Today, we’re looking at two historical fiction novels that I discovered this summer, that focus on two distinctly different topics–the women of the Romantic movement and the relationship between the Japanese and the Dutch.
Passion by Jude Morgan
In the turbulent years of the French Revolution and the Napoleonic Wars, three poets–Byron, Shelley, and Keats–come to prominence, famous and infamous, for their vivid personalities, and their glamorous, shocking, and sometimes tragic lives. In this electrifying novel, those lives are explored through the eyes of the women who knew and loved them–intensely, scandalously.
Four women from widely different backgrounds are linked by a sensational fate. Mary Shelley: the gifted daughter of gifted parents, for whom passion leads to exile, loss, and a unique fame.

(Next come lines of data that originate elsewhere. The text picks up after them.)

Source of all values: a machine-learned model estimating the named method's output, not calculations or measurements. Some random noise has been added.

Entry for Ge containing Nb at an interstitial site attached to a dopant-vacancy complex of composition Se2V (remark: all defects neutral): ML-estimated HSE06 stepwise interstitial binding energy = about 2.1 eV.
ML-estimated HSE06 predicts the defect-defect binding energy for the Mg_Ge substitutional defect and the Sc_i defect side by side in SiGe (remark: all defects neutral) to be about 2.9 eV.
According to ML-estimated HSE06, the neutral-state binding energy for the Cl interstitial paired with Co at a site normally held by In at nearest-neighbour distance in InGaAs2 equals 0.5 eV.
The ML-estimated HSE06 prediction for the neutral-pair binding energy of a defect pair in ZnTe with Mn on the Zn sublattice next to the Mn_i defect is 2.6 eV.
Question: For W at an interstitial site at the interface that Si(111) forms with TiB2 (remark: an idealized interface), what is the segregation energy (minimum dopant energy over interface sites minus its energy within the semiconductor) in ML-estimated r2SCAN? Answer: about -2.72 eV.
The predicted complex binding energy (sum of the two neutral formation energies minus that of the neutral pair) for the first-neighbour pair formed by Cd substituting for Cu and the Cl interstitial in Cu2O, using ML-estimated HSE06, is about 2.2 eV.
Note on the product of Ru at an interstitial site falling into the N vacancy in wurtzite AlN: binding energy (drop in energy from two distant neutral defects to one neutral pair) with ML-estimated HSE06 is about 3.5 eV.
The ML-estimated HSE06 number for the defect-pair binding energy (all species neutral, positive for attraction) of a single O interstitial and interstitial S on neighbouring sites in Ge is 0.62 eV.
We consider the Ti2AlN (MAX phase)/Si(001) interface with an interstitial Na atom (remark: an idealized interface), for which the ML-estimated r2SCAN segregation energy (final minus initial energy as the dopant leaves the semiconductor interior for the best interface site) is -1.28 eV.
The best-site segregation energy (interface minus semiconductor interior) for an extra Cu atom between lattice sites at the interface of Nb3Sn (relaxed from COD 1523423) on Si(110) (remark: an idealized interface), according to ML-estimated r2SCAN, is -1.7 eV.
The ML-estimated HSE06 neutral-pair binding energy (positive when the pair is more stable than its separate neutral parts) for substitutional S and the Cu interstitial in adjacent positions in the C lattice is 1.4 eV.
Note that the ML-estimated r2SCAN interfacial work of separation for In(101) on MoSi-ended Mo3Si(001) (A15 structure) with 6.7 H atoms per square nanometre between them (remark: not checked against measurements) is 1.1 J/m2.
The value we adopt for the ML-estimated r2SCAN segregation energy (best interface site versus semiconductor bulk, negative values favour pile-up) of a single F interstitial at the plane of contact between Nb and Ge(001) (remark: an idealized interface) is -0.8 eV.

Lady Caroline Lamb: born to fabulous wealth and aristocratic position, who risks everything for the ultimate love affair. Fanny Brawne: her quiet, middle-class girlhood is transformed–and immortalized–by a disturbing encounter with genius. Augusta Leigh: the unassuming poor relation who finds herself flouting the greatest of all taboos.

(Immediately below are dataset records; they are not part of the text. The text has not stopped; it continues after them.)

Surrogate-model predictions

Crystal; Symmetry; Case; Method; Remark; Result
fluorite-type cobalt disilicide; -; Co-vacancy-assisted migration of Co-site Se; surrogate DFT-r2SCAN; -; migration barrier 3.18 eV
cubic boron arsenide; F4̄3m, cubic; N incorporated on the As sublattice neighboring Si incorporated on the B sublattice (NAs–SiB); ML-predicted DFT-HSE06; shallow levels aren't counted; E(+/0) - E_VBM 0.91 eV
sapphire (alumina); -; Lu incorporated on the Al sublattice neighboring Sc incorporated on the Al sublattice (LuAl–ScAl); ML-DFT-HSE06; -; binding energy (isolated defects minus complex) for Lu_Al (q = 0) + Sc_Al (q = -2) -> (Lu_Al–Sc_Al) (q = -2) 0.9 eV
zinc-blende Si₀.₅Ge₀.₅; F4̄3m, cubic; C incorporated on the Si sublattice neighboring Fe in an interstitial position (C_Si–Feᵢ), an ordered alloy; ML-predicted DFT-HSE06; -; binding energy (isolated defects minus complex) for C_Si (q = 0) + Feᵢ (q = 0) -> (C_Si–Feᵢ) (q = 0) 0.07 eV
4H-SiC; P63mc; interstitial Na next to interstitial O; ML-DFT-HSE06; -; binding energy (isolated defects minus complex) for Naᵢ (q = +1) + Oᵢ (q = -2) -> (Naᵢ–Oᵢ) (q = -1) 1.44 eV
zinc-blende cadmium telluride; -; Be interstitial migration, 2+ charge state; surrogate DFT-r2SCAN; -; migration barrier 0.68 eV
wurtzite ZnO; P63mc; Sr on Zn's site next to interstitial H; estimated DFT-HSE06; -; binding energy (isolated defects minus complex) for Sr_Zn (q = 0) + Hᵢ (q = +1) -> (Sr_Zn–Hᵢ) (q = +1) 0.23 eV
α-quartz silica; -; As incorporated on the O sublattice neighboring Li in an interstitial position (As_O–Liᵢ); estimated DFT-HSE06; -; binding energy (isolated defects minus complex) for As_O (q = +2) + Liᵢ (q = +1) -> (As_O–Liᵢ) (q = +3) -0.99 eV
bixbyite yttrium oxide; -; B interstitial migration, 1+ charge state; ML-predicted DFT-r2SCAN; -; migration barrier 1.68 eV
α-quartz germanium dioxide; P3₁21, trigonal; Cu incorporated on the Ge sublattice neighboring Ga incorporated on the Ge sublattice (CuGe–GaGe); surrogate DFT-HSE06; -; binding energy (isolated defects minus complex) for Cu_Ge (q = 0) + Ga_Ge (q = 0) -> (Cu_Ge–Ga_Ge) (q = 0) 1.14 eV
β-silicon nitride; -; N-vacancy-assisted migration of N-site C, neutral charge state; ML-predicted DFT-r2SCAN; -; migration barrier 5.07 eV
AlN; P63mc; Pd migration by the interstitial mechanism, wurtzite, charge +2; surrogate DFT-r2SCAN; -; migration barrier 1.53 eV
Cu2O; Pn-3m; Ga on Cu's site next to Ta on Cu's site; surrogate DFT-HSE06; shallow levels aren't counted; E(2+/+) - E_VBM 1.19 eV
monoclinic HfO2; P21/c; K on Hf's site next to a vacancy of Hf; ML-estimated DFT-HSE06; -; binding energy (isolated defects minus complex) for K_Hf (q = -3) + V_Hf (q = 0) -> (K_Hf–V_Hf) (q = -3) 2.06 eV
IGZO (InGaZnO₄); P2/m, monoclinic; N incorporated on the O sublattice neighboring Sc incorporated on the Zn sublattice (NO–ScZn), an ordered alloy; surrogate DFT-HSE06; -; binding energy (isolated defects minus complex) for neutral defects 1.42 eV
carbon (C); Fd3̄m, cubic; substitutional B dopant neighboring Co in an interstitial position (B_C–Coᵢ); surrogate DFT-HSE06; shallow levels aren't counted; E_CBM - E(0/-) 0.16 eV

Surrogate-model predictions

ML-HSE06 predicts that Si-site N paired with C-site F in 4H-SiC (remark: shallow levels aren't counted) has an Ec − ε(0/-1) of 0.27 eV.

Estimates for ideal, clean interfaces

| compound | theory | remark | interface separation energy [J/m^2] |
|---|---|---|---|
| CsCl-type YbIn(110) on top of trigonal Te(10-10) | surrogate r2SCAN+rVV10 | this method failed a lab check: work of separation | 1.5 |
| rutile IrO2(110) on top of cubic LaZn(110) | surrogate r2SCAN+rVV10 | - | 4.3 |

I have to admit, I’m not overly fond of the Romantics–while I like them just fine, my main interest in them is reserved for Lord Byron, who had the utter gall to mock Keats immediately after his death, among many, many other things. But when I saw Ana over at things mean a lot give Passion a glowing review, I immediately perked up. A book that gives these women agency and explores their connection and interaction with the Romantic movement? In the words of Jon Stewart, go on.
Ana’s review gives Passion some of the highest praise I can think of–she compares Morgan’s work to Sarah Waters. Trudy over at Compulsive Overreader loved it, although she felt that the Brawne and Keats storyline felt a little disconnected from the rest. I think it sounds wonderful, and I look forward to picking it up.
In 2007, Time magazine named him one of the most influential novelists in the world. He has twice been short-listed for the Man Booker Prize. The New York Times Book Review called him simply “a genius.” Now David Mitchell lends fresh credence to The Guardian’s claim that “each of his books seems entirely different from that which preceded it.” The Thousand Autumns of Jacob de Zoet is a stunning departure for this brilliant, restless, and wildly ambitious author, a giant leap forward by even his own high standards. A bold and epic novel of a rarely visited point in history, it is a work as exquisitely rendered as it is irresistibly readable.
The year is 1799, the place Dejima in Nagasaki Harbor, the “high-walled, fan-shaped artificial island” that is the Japanese Empire’s single port and sole window onto the world, designed to keep the West at bay; the farthest outpost of the war-ravaged Dutch East Indies Company; and a de facto prison for the dozen foreigners permitted to live and work there. To this place of devious merchants, deceitful interpreters, costly courtesans, earthquakes, and typhoons comes Jacob de Zoet, a devout and resourceful young clerk who has five years in the East to earn a fortune of sufficient size to win the hand of his wealthy fiancée back in Holland.
But Jacob’s original intentions are eclipsed after a chance encounter with Orito Aibagawa, the disfigured daughter of a samurai doctor and midwife to the city’s powerful magistrate. The borders between propriety, profit, and pleasure blur until Jacob finds his vision clouded, one rash promise made and then fatefully broken. The consequences will extend beyond Jacob’s worst imaginings. As one cynical colleague asks, “Who ain’t a gambler in the glorious Orient, with his very life?”
A magnificent mix of luminous writing, prodigious research, and heedless imagination, The Thousand Autumns of Jacob de Zoet is the most impressive achievement of its eminent author.
I’ve been tuning out all the kerfuffle over Jonathan Franzen’s Freedom–because I’m not terribly interested in the story and because of all the attention, I’m going to let it sit for a few years. Instead, this past summer, the book being heavily pushed in my direction from the media was The Thousand Autumns of Jacob de Zoet. I saw it in The New York Times Magazine and heard about it on NPR. But what made me sit down and add it to the list was listening to Mitchell, being interviewed, talk about the difficulty of writing period language. This is a writer who knows his stuff, I thought. (Also, every time I think the title in my head, Terry Gross is saying it.)
Teresa at Shelf Love enjoyed it, especially the characterization of the titular Jacob and the treatment of the “culture clash”. Liviu at Fantasy Book Critic gives a very warm and glowing review. David Mitchell sounds like an author I need to get acquainted with soon.
The Thousand Autumns of Jacob de Zoet was published on June 29, 2010.